Internals

This section is for internal purposes only and serves to inform developers about details; because rendered LaTeX is easier to read than source code.

KFAC-related

curvlinops.kfac_utils.loss_hessian_matrix_sqrt(output_one_datum: Tensor, target_one_datum: Tensor, loss_func: MSELoss | CrossEntropyLoss | BCEWithLogitsLoss) → Tensor[source]

Compute the loss function’s matrix square root for a sample’s output.

Parameters:

output_one_datum – The model’s prediction on a single datum. Has shape [1, C] where C is the number of classes (outputs of the neural network).
target_one_datum – The label of the single datum.
loss_func – The loss function.

Returns:

The matrix square root \(\mathbf{S}\) of the Hessian. Has shape [C, C] and satisfies the relation

\[\mathbf{S} \mathbf{S}^\top = \nabla^2_{\mathbf{f}} \ell(\mathbf{f}, \mathbf{y}) \in \mathbb{R}^{C \times C}\]
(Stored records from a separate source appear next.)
| Formula | Space group | Case | Method | Remark | Result |
|---|---|---|---|---|---|
| NiCuAl | Imm2 | (010) surface, 9.8 Å film | DFT-PBEsol | - | electronic DOS in a window of about ±0.2 eV centered on the Fermi energy 0.527 states/eV per atom |
| monoclinic Al4As3F3 | #8 | (010) face, 4.0 Å thick | DFT-PBE | - | surface energy per unit area 0.35 J/m² |
| triclinic Sn2Si4CGe5 | #1 | Bi substitutional on Sn (Bi_{Sn}) (site 1 of 2), 1 of 4 replaced | WC | - | electronic DOS in a window of about ±0.4 eV centered on the Fermi energy 0.154 states/eV per atom |
| cubic ordered AlSb0.75P0.25 | #215 | neutral Sb self-interstitial (Sb_{i}), periodic cell with 32 atoms | DFT-PBEsol | - | calculated largest energy gap near the Fermi level 0.389 eV; calculated energy gap between occupied and unoccupied states 0.000 eV |
| SnGeSi | Cm | (010) surface, 8.3 Å film, hydrogen-capped | revPBE+D3(BJ) | - | VBM depth below vacuum 4.64 eV |
| W2Se3Te | P3m1 | P substituting for Te, 1 in 4 | PBE+D3(BJ) | doubtful: the moment doesn't fit the electron count, so bands are partly filled on this k-mesh | cell spin magnetic moment 0.685 μ_B; largest local spin magnetic moment μ_spin 0.076 μ_B |
| tantalum carbide | - | (001)-cut slab, ca. 9 Å thick | DFT (LDA) | - | work function 3.87 eV |
| Pb2SnSiCl12 | C2 | - | PET-OMAD-S+D3(BJ) (machine-learned potential) | doubtful: the cell and its end members may not have kept one structure | mixing enthalpy with respect to P312 PbSiCl6 and P312 PbSnCl6 -0.291 meV per atom |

where \(\mathbf{f} := f(\mathbf{x}) \in \mathbb{R}^C\) is the model’s prediction on a single datum \(\mathbf{x}\) and \(\mathbf{y}\) is the label.

Note

For torch.nn.MSELoss (with \(c = 1\) for reduction='sum' and \(c = 1/C\) for reduction='mean'), we have:

\[\begin{split}\ell(\mathbf{f}) &= c \sum_{i=1}^C (f_i - y_i)^2 \\ \nabla^2_{\mathbf{f}} \ell(\mathbf{f}, \mathbf{y}) &= 2 c \mathbf{I}_C \\ \mathbf{S} &= \sqrt{2 c} \mathbf{I}_C\end{split}\]

Note

For torch.nn.CrossEntropyLoss (with \(c = 1\) irrespective of the reduction, \(\mathbf{p}:=\mathrm{softmax}(\mathbf{f}) \in \mathbb{R}^C\), and the element-wise natural logarithm \(\log\)) we have:

\[\begin{split}\ell(\mathbf{f}, y) = - c \log(\mathbf{p})^\top \mathrm{onehot}(y) \\ \nabla^2_{\mathbf{f}} \ell(\mathbf{f}, y) = c \left( \mathrm{diag}(\mathbf{p}) - \mathbf{p} \mathbf{p}^\top \right) \\ \mathbf{S} = \sqrt{c} \left( \mathrm{diag}(\sqrt{\mathbf{p}}) - \sqrt{\mathbf{p}} \mathbf{p}^\top \right)\,,\end{split}\]

where the square root is applied element-wise. See for instance Example 5.1 of this thesis or equations (5) and (6) of this paper.

Note

For torch.nn.BCEWithLogitsLoss (with \(c = 1\) for reduction='sum' and \(c = 1/C\) for reduction='mean') we have (\(\sigma\) is the sigmoid function, and assuming binary labels):

\[\begin{split}\ell(\mathbf{f}) &= c \sum_{i=1}^C - y_i \log(\sigma(f_i)) - (1 - y_i) \log(1 - \sigma(f_i)) \\ \nabla^2_{\mathbf{f}} \ell(\mathbf{f}, \mathbf{y}) &= c \mathrm{diag}( \sigma(f_i) \odot (1 - \sigma(f_i)) ) \\ \mathbf{S} &= \sqrt{c} \mathrm{diag}(\sqrt{\sigma(f_i) \odot (1 - \sigma(f_i))})\,,\end{split}\]

where the square root is applied element-wise.

Raises:

ValueError – If the batch size is not one, or the output is not 2d.
NotImplementedError – If the loss function is not supported.
NotImplementedError – If the loss function is BCEWithLogitsLoss but the target is not binary.